Today, more than 1 in 100 Oklahoma adults are in jail or prison at any given time. The state average of incarcerated women — 151 in 100,000 — is twice the national average, and Oklahoma also boasts one of the most robust private prison industries in the U.S., housing 26.6 percent of the state’s convicts.
Meanwhile, Black convicts outnumber White convicts 5 to 1 in Oklahoma. Black inmates also account for a percentage of the state’s overall population 9 times that of White prisoners.
Jermaine said he believes Oklahoma legislators are working to reshape the state’s carceral landscape, and he thinks young people, particularly OU students, can be a part of that change. He said he intends to allow students to draw their own conclusions about the topics discussed, but believes regardless of their views they will leave OU more well-rounded and better prepared to impact society.
“I'm excited to have students who are passionate about these topics, but also students who see the fierce urgency of the moment to try to bring forth some kind of change or transformation, for the better for all folks involved,” Jermaine said. “And so, if anything, I'm tremendously hopeful, because I think what the last couple of weeks have demonstrated ... is that young people, especially the Gen Z group, are really out here kicking butt, and they are really forcing older folks to take notice and to respond sensibly to their demands.”
Considering his ability to empower students, Jermaine isn’t the only person who’s excited about the potential of his influence at OU.
Described by friends and family as a charismatic and funny character, Jermaine is also known as a great communicator — a skill that has helped him relate to students throughout his teaching career and should continue to benefit him at Oklahoma.
“When it comes to higher education, I think oftentimes, pedagogy can be seen as somewhat of an afterthought when it comes to being a professor at the university level, where research is very important,” Givens said. “I think Jermaine is someone who has a very rigorous approach to the research that he's doing, but he's also a very skilled teacher. And I think that those two elements are very important — especially given the subject matter and how important it is for our time.”
Jermaine said his main goals in his first year at OU are to heighten the visibility of OU’s African and African-American Studies Department and to promote activism related to the critical issues students will be discussing.
His arrival will also serve to diversify the faculty and curriculum of a university whose president, Joseph Harroz, has said he plans to promote more diversity and equity among students and instructors following several racist events at OU and across the nation in recent months.
As of fall 2019, OU had only 31 Black full-time faculty members compared to 1,109 white full-time administrators and instructors — but Harroz said he intends to hire more faculty of color.
“I think it’s really important when you think about teaching about race — oftentimes in places that have been very slow to diversify — to even begin to confront a legacy of racism, you sometimes have to be adaptable and flexible in terms of the tools that you're bringing to that,” Lee said. “I think (Jermaine) can do that and I think he will do that.”

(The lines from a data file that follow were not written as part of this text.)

According to r²SCAN+rVV10, Na$_3$ScI$_2$Br$_4$ (space group C2/c) has a density of 3.63 g/cm³, an energy above competing phases of 25 meV/atom and a cohesive energy of 3.35 eV/atom.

r2SCAN on HSE06 geometries run on m-hafnia, point defect Y_Hf, spin-1/2 center with charge 0 and roughly C1 symmetry (remark: a lower, rearranged state exists) finished: N↑ − N↓ summed over all Hf atoms = -0.05 electrons, N↑ − N↓ summed over all O atoms = 1.05 electrons, N↑ − N↓ summed over all Y atoms = -0.01 electrons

compound	space group	method	remark	result
Cd4MgS4Se	R3m	SG4	-	orientationally averaged effective hole mass (harmonic average) 0.363 mₑ
Li2TlAsO4	I-42m	MVS	-	orientationally averaged effective hole mass (harmonic average) 1.166 mₑ
LuAgSe2	P2/m	TASK	-	orientationally averaged effective hole mass (harmonic average) 0.386 mₑ
Zn3ScAlS6	R3m	rVV10	doubtful: the gap is so narrow that the bands may be inverted	orientationally averaged effective hole mass (harmonic average) 0.784 mₑ
InGaV2O8	C2/m	DFT-PBEsol	doubtful	orientationally averaged effective hole mass (harmonic average) 1.875 mₑ
CdPSeTe2	C2/m	r²SCAN+D3(BJ)	-	orientationally averaged effective hole mass (harmonic average) 0.571 mₑ
CdZn3SeS3	Amm2	rMGGAC	-	orientationally averaged effective hole mass (harmonic average) 0.486 mₑ
NaAlHfO4	I-4	DFT-HSE06	doubtful	orientationally averaged effective hole mass (harmonic average) 3.630 mₑ
KLiSe	P-6m2	WC	-	orientationally averaged effective hole mass (harmonic average) 0.938 mₑ; Hill shear modulus 15.57 GPa; VRH Young's modulus 38.36 GPa; c11 57.16 GPa; c12 19.53 GPa
CaGa2Se4	I422	optB88-vdW	-	orientationally averaged effective hole mass (harmonic average) 0.625 mₑ
Al6PAs2Sb3	P3m1	DFT-r2SCAN	-	orientationally averaged effective hole mass (harmonic average) 0.278 mₑ
Nb3VO10	Pm	SCAN+rVV10	doubtful	orientationally averaged effective hole mass (harmonic average) 2.324 mₑ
Computed values

BaYMg2Au4 in R-3m
functional: DFT (r2SCAN)
calculated electronic band gap: 0.00 eV

CrFe4Co10Ge5 in R-3m
functional: DFT (r2SCAN)
μ_Cr: 2.44 Bohr magnetons

monoclinic PdPt4B in C2/c, monoclinic
functional: DFT (r2SCAN)
product of resistivity and electron mean free path along the least favourable axis: 11.9 ×10⁻¹⁶ Ω m²

monoclinic InUI6 in C2/m, monoclinic
functional: r²SCAN+rVV10
μ_In: 0.09 Bohr magnetons
μ_U: 2.60 Bohr magnetons

La2MnAlS6 in P21/c
functional: DFT (r2SCAN)
mean atomic volume: 21.1 Å³ per atom

tetragonal Ni7GeSi2 in I4/mmm, tetragonal
functional: DFT (r2SCAN)
reflectance at a wavelength of 450 nm: 51 %
reflectance at a wavelength of 550 nm: 58 %
reflectance at a wavelength of 633 nm: 64 %
reflectance at a wavelength of 650 nm: 65 %

triclinic FeRhSb4 in P-1, triclinic
functional: DFT (r2SCAN)
Fe-site μ_spin magnitude (incl. SOC): 1.90 Bohr magnetons

triclinic C23H32O6 in P1, triclinic
functional: hybrid DFT (HSE06)
calculated minimum vertical gap between the valence and conduction bands: 4.80 eV
calculated electronic band gap Eg with SOC included: 4.77 eV

tetragonal PdAuIn in I4mm, tetragonal
functional: DFT (r2SCAN)
calculated electronic band gap: 0.00 eV

cubic Y2AgHg in Fm-3m, cubic
functional: DFT (r2SCAN)
reflectance at a wavelength of 450 nm: 37 %
reflectance at a wavelength of 550 nm: 42 %
reflectance at a wavelength of 633 nm: 44 %
reflectance at a wavelength of 650 nm: 44 %

triclinic SrAg2BiF8 in P-1, triclinic
functional: DFT (r2SCAN)
logarithmic volume derivative of the magnetic moment: 0.39
modulus of hydrostatic compression: 58.3 GPa

Hf3Zr2Al in Cmmm
functional: DFT (r2SCAN)
Fermi-level density of states: 0.94 per eV per atom

monoclinic CaNd2Po4 in P2/m, monoclinic
functional: r²SCAN+rVV10
hole effective mass along [010]: 0.41 m_e
hole eff. mass (3° from ab-plane normal): 0.50 m_e
hole effective mass mh* at 3° from [100]: 0.54 m_e

CuCdAlTe3 in Cm
functional: r²SCAN+rVV10
electron density-of-states effective mass: 0.13 m_e
NC (300 K): 1.2e+18 cm^-3
energy offset of the second conduction band from the first: 0.90 eV
valence-band hole effective mass: 0.45 m_e
mdh*: 1.2 m_e
effective density of states in the valence band at room temperature: 3.3e+19 cm^-3

monoclinic C4H6O3 in P2_1/c, monoclinic
functional: r²SCAN+rVV10
mean atomic volume: 8.3 Å³ per atom
experiment: volume 8.87 Å³/atom (200 K, diffraction)

orthorhombic Rb2HfH6 in Ama2, orthorhombic
functional: DFT (r2SCAN)
electron density-of-states effective mass: 1.3 m_e
NC (300 K): 3.6e+19 cm^-3
energy offset of the second conduction band from the first: 0.25 eV
valence-band hole effective mass: 1.5 m_e
mdh*: 1.6 m_e
effective density of states in the valence band at room temperature: 5e+19 cm^-3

TiCaB4C4 in P4/m, #83, -3% biaxial strain parallel to (001); vdW-DF; near-Fermi-level density of states (DOS, window half-width ≈ 0.2 eV): 0.141 states/eV per atom
galena (lead(II) sulfide); PET-OMAD-S (machine-learned potential) (remark: without LO-TO splitting); maximum zone-center phonon frequency (no LO-TO splitting): 71 cm^-1 [experiment: highest zone-centre phonon = 65.04 cm⁻¹ (300 K, zone-centre TO phonon)]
largely disordered AgRe electrode on amorphous ZrO2, interfacial oxygen 7 nm⁻²
functional: r²SCAN
remark: a learned potential made the glass; this method failed its lab check
EWF: 5.156 eV

largely disordered La electrode on amorphous ZrO2, interfacial oxygen 7 nm⁻²
functional: r²SCAN
remark: a learned potential made the glass; this method failed its lab check
EWF: 3.614 eV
Ca3Rh2Bi3 in P4/mmm
functional: Meep, on r²SCAN+rVV10
photomask dense-line image contrast: 93.5 %
mask's best-focus shift between two pitches: 8.1 nm

Sr<sub>9</sub>Pb<sub>3</sub>N<sub>2</sub> in P-3m1
functional: Meep, on r²SCAN
photomask dense-line image contrast: 95.7 %
mask's best-focus shift between two pitches: 15.0 nm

Calculations on Bi4Se7S in Cm (-1.6% uniaxial strain along [010]) with HSE06+D3(BJ) yield a theoretical smallest direct gap of 1.328 eV.

With HSE06 hybrid DFT, we obtain for monoclinic Sr3Ca3HfO8 (strontium calcium hafnium oxide) in C2/m ([001] axis strained uniaxially by -2%) a theoretical smallest direct gap of 5.500 eV, an energy relative to the unstrained cell of 3.362 meV/atom and a uniaxial stress, positive in tension of -3.247 GPa.

Calculations on rhombohedral SrGeBr6 in R-3m with r²SCANh yield a theoretical smallest direct gap of 1.597 eV.

Calculations on InGa2Al3Sb6 in R3 with mBJ yield a theoretical smallest direct gap of 0.886 eV.

With r2SCAN meta-GGA, we obtain for monoclinic GaAl2InSb3As in Pm (+2% biaxial strain parallel to (001)) (remark: doubtful: the gap is so narrow that the bands may be crossed or inverted) a theoretical smallest direct gap of 0.055 eV.

Calculations on tetragonal Ca4ZnO5 (calcium zinc oxide) in I4 (+1% biaxial strain parallel to (001)) with DFT (PBEsol) yield a theoretical smallest direct gap of 3.150 eV.

With HSE06 hybrid DFT, we obtain for rhombohedral AlGa4BN6 in R3 a theoretical smallest direct gap of 4.066 eV and a hole mass (harmonic mean over directions) of 0.724 m_e.

With HSE06+D3(BJ), we obtain for triclinic C8H14O4 in P1 (+1% biaxial strain parallel to (010)) a theoretical smallest direct gap of 6.899 eV and a hole mass (harmonic mean over directions) of 2.981 m_e.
{"compound": "IrNiCuS₄", "space_group": "Imma", "system": "Mn substitutional on Ni, 1 in every 4 substituted", "method": "HSE", "DOS within ~0.4 eV of EF [states/eV per atom]": 0.259, "spin polarization around the Fermi energy [%]": 56.91, "total spin magnetic moment of the cell [Bohr magnetons]": 3.005, "maximum spin magnetic moment on a single atom [Bohr magnetons]": 3.420}
{"compound": "Co6AlGe", "space_group": "P4/mmm", "method": "r²SCAN", "DOS within ~0.4 eV of EF [states/eV per atom]": 0.597, "spin polarization around the Fermi energy [%]": -45.79, "maximum spin magnetic moment on a single atom [Bohr magnetons]": 1.895}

We ran G₀W₀@r2SCAN + r2SCAN relaxation energies on the Ti interstitial in hafnium oxide (space group P4₂/nmc) (remark: a lower state may be missing; less sure for a partly filled d or f shell; a charge may not be stable; the host's gap may be too narrow; not converged with the cell's size; not checked against measurements) and found that its (4+/3+) charge transition level above the VBM is 3.57 eV.
We ran r2SCAN with HSE06 band edges on interstitial Fe in 4H-SiC (space group P63mc) (remark: a lower state may be missing; less sure for a partly filled d or f shell; the host's gap may be too narrow) and found that its (-/2-) charge transition level above the VBM is 2.75 eV and its (-/2-) charge transition level below the CBM is 0.39 eV.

DFT results

AM05 predicts that orthorhombic Nb2VCN2 (Amm2, #38) has a volume of 10.1 Å³/atom. DFT-PBEsol predicts that tetragonal Ba3Lu2O7 (I4/mmm, #139) (+1% biaxial strain parallel to (110)) has a volume of 16.5 Å³/atom. TM predicts that orthorhombic TaRuPtPd (Pmmm, #47) has a volume of 14.9 Å³/atom. mBEEF gives tetragonal Sc2ZrZn (P4/mmm, #123) a volume of 21.4 Å³/atom. MACE-MPA-0 (machine-learned potential) gives rhombohedral lanthanum orthoferrite (R-3c, #167) (at a pressure of 2.5 GPa) a volume of 12.4 Å³/atom. Experimentally, LaFeO3 (Pnma) at ambient pressure has a volume of 12.11 Å³/atom (diffraction). DFT-PBEsol predicts that monoclinic BaAs2 (C2/c, #15) has a volume of 27.5 Å³/atom. In experiments on BaAs2 (Pc), the volume is 28.99 Å³/atom (diffraction). DFT-PBEsol gives hexagonal Ca4Ta2O9 (P6_3/m, #176) a volume of 13.7 Å³/atom. WC predicts that Ga3AlP3N (Pmm2) has a volume of 17.7 Å³/atom. HSE12s predicts that tetragonal Ti4Cr (I4/m, #87) has a volume of 16.1 Å³/atom. CHGNet 0.3.0 (machine-learned potential) gives trigonal Hg2ZnSe3 (P3m1, #156) (at a pressure of 2 GPa) (remark: doubtful: it relaxed to a cell whose proportions differ from the given one's by over 8%) a volume of 26.9 Å³/atom. DFT-PBEsol predicts that monoclinic BaAu2Bi2 (P2_1/m, #11) has a volume of 28.0 Å³/atom. hybrid DFT (HSE06) predicts that monoclinic YNbSe4 (C2/c, #15) (+2% biaxial strain parallel to (010)) has a volume of 25.2 Å³/atom. revTPSS gives monoclinic Cd4S3Te (Pm, #6) a volume of 27.9 Å³/atom. hybrid DFT (HSE06) predicts that orthorhombic Ga3PAsSb (C222, #21) has a volume of 23.9 Å³/atom. DFT (r2SCAN) gives rhombohedral Mg2SSe (R-3m, #166) (-0.5% biaxial strain parallel to (0001)) a volume of 18.8 Å³/atom. r2SCAN+D4+SOC predicts that monoclinic Te2SbAsI2 (Pm, #6) has a volume of 35.6 Å³/atom.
rutile NiF2 was studied in r2SCAN, where its theoretical band gap equals 2.99 eV. In experiments on NiF2 (P42/mnm), the band gap is 9.0 eV. SrPbTi2O6 [Pmm2, orthorhombic] was studied in LDA (remark: doubtful: it includes the strain energy of another functional's geometry), where its formation enthalpy equals -3.02 eV/atom. Within GLLB-SC, ordered WS1.75Se0.25 [P3m1, trigonal] (biaxial ε_∥ = +1%, (0001) plane) is found to have a theoretical min. direct gap of 1.452 eV. Within WC, NiCu [Pm-3m, cubic] is found to have a volume of 10.9 Å³ per atom. Within SevenNet-l3i5 (machine-learned potential), rock-salt YS is found to have a volume of 21.3 Å³ per atom. When it is measured, the volume is 20.65 Å³/atom (diffraction). PtIrNi2Si4 [Pm, monoclinic] was studied in SevenNet-0 (machine-learned potential), where its formation enthalpy equals -0.62 eV/atom. Within HSE06@PBE, CdZnCl4 [C2/m] (+1.5% shear strain between [010] and [001]) is found to have a theoretical min. direct gap of 5.199 eV. Within SevenNet-0+D3(BJ) (machine-learned potential), ordered Ga0.25Al0.75N [C2/m, monoclinic] (biaxial ε_∥ = +2%, (001) plane) is found to have an E_strain of 9.620 meV/atom and a mean in-plane stress (negative in compression) of 7.519 GPa. Within PBEsol, Hf2N [P4_2/mnm, tetragonal] is found to have a volume of 15.1 Å³ per atom. Within PBE, PbHgSe2 [R-3m] is found to have a volume of 27.0 Å³ per atom. GeSi5 [P3m1] (+0.75% biaxial strain in the (0001) plane) was studied in PET-OMat-S (machine-learned potential), where its volume equals 21.1 Å³ per atom. Na3VF7 [P4/mbm, tetragonal] was studied in PBE+U, where its net spin moment equals 0.09 Bohr magnetons per atom. Within PBE, HfNbO4 [P-4m2, tetragonal] is found to have a formation enthalpy of -2.87 eV/atom. TiPb3O6 [P4/mmm, tetragonal] was studied in RPBE, where its CBM effective mass equals 0.23 mₑ. ZrNbO4 [R-3m, rhombohedral] was studied in PBEsol, where its lattice constant a equals 3.554 Å, its lattice parameter c equals 17.22 Å, its theoretical density equals 6.561 g/cm³, its avg. NN distance r_NN equals 2.145 Å, its shortest Nb–X distance (X in the first shell) equals 2.125 Å and its maximum first-shell Nb–neighbour separation r_max equals 2.155 Å. Within PET-OMat-S (machine-learned potential), Ba2SrPbHf4O12 [I4/mmm] (-2.4% uniaxial strain along [100]) is found to have an E_strain of 6.187 meV/atom and a σ (uniaxial, tension positive) of -5.703 GPa.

| crystal | space group | functional | remark | result |
|---|---|---|---|---|
| tetragonal Au4 Ta1 Ti1 | P4/mmm, tetragonal | r2SCAN | metallic, and in good metals electrons carry most of the heat | ratio of bulk to shear moduli (K/G) 3.41; longitudinal wave speed cL 3.73 km/s; transverse acoustic velocity 1.72 km/s; average speed of sound 1.93 km/s; characteristic Debye temperature Θ 223 K; theoretical minimum κL 0.60 W/(m K) |
| tetragonal Ga1 Ir4 Sn3 Y2 | P-4m2, tetragonal | r2SCAN | - | bulk modulus K 146 GPa |
| hexagonal Pd2 Pt1 Zn3 Zr3 | P-62m, hexagonal | r2SCAN | - | bulk modulus K 145 GPa |
| trigonal Ca1 I1 O6 Tl1 | P-31c, trigonal | r2SCAN | - | electron eff. mass (ab plane) 0.39 m_0; me* along c 0.54 m_0 |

First-principles data

MnSnGeCl6 (P-31c) was studied in r2SCAN+U+rVV10, where its net spin moment equals 0.00 μB per atom. Within r2SCAN meta-GGA, FeRuAlSi (F-43m) is found to have a net spin moment of 0.00 μB per atom. Within r2SCAN meta-GGA, Na2Li2NpO4 (C2/m) is found to have a net spin moment of 0.00 μB per atom. Zr6IrCu5 (Cmmm) was studied in r2SCAN meta-GGA, where its net spin moment equals 0.16 μB per atom. Within r2SCAN meta-GGA, TiCrB (C2/m) is found to have a net spin moment of 0.00 μB per atom. KAgPu2Cl8 (P2/m) was studied in r2SCAN+U, where its net spin moment equals 0.00 μB per atom. Within r2SCAN+rVV10, RbBa2PuBr8 (Pmmm) is found to have a net spin moment of 0.42 μB per atom. Within r2SCAN meta-GGA, V2ZnN (P63/mmc) is found to have a net spin moment of 0.00 μB per atom. Y2VIr4Ge3 (P-4m2) was studied in r2SCAN meta-GGA, where its net spin moment equals 0.00 μB per atom. Within r2SCAN meta-GGA, Cs2Zn3NpF12 (R-3m) is found to have a net spin moment of 0.17 μB per atom. Within r2SCAN+rVV10, C24H32N2NiO10 (P-1) is found to have a net spin moment of 0.03 μB per atom. TlCrTiCl6 (C2/c) was studied in r2SCAN+U+rVV10, where its net spin moment equals 0.56 μB per atom. HfTaFe4 (F-43m) was studied in r2SCAN meta-GGA, where its net spin moment equals 1.24 μB per atom. Within r2SCAN meta-GGA, Fe2Ni9Sb (P4/mmm) is found to have a net spin moment of 0.00 μB per atom. Within r2SCAN+rVV10, CsFePuSe3 (Cmcm) is found to have a net spin moment of 0.00 μB per atom. Within r2SCAN meta-GGA, LiPa8S17 (C2/m) is found to have a net spin moment of 0.27 μB per atom.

Despite the occurrences at OU and abroad, Jermaine said he was not deterred from accepting a job in Norman. He said he thinks Oklahoma is a phenomenal place to continue his prison studies while educating students on the institution and its relationship to race, gender and other issues.
Jermaine said he hopes OU administrators realize the current national climate is not just a “fleeting moment.” He said he believes young people are going to continue to promote the reforms they believe in beyond the days of movements such as Black Lives Matter and defunding the police.
“I think students have recognized how powerful they are, and they will always advocate for what they believe is right,” Jermaine said. “And so, universities, administrators, faculty, beware. This is our new reality.”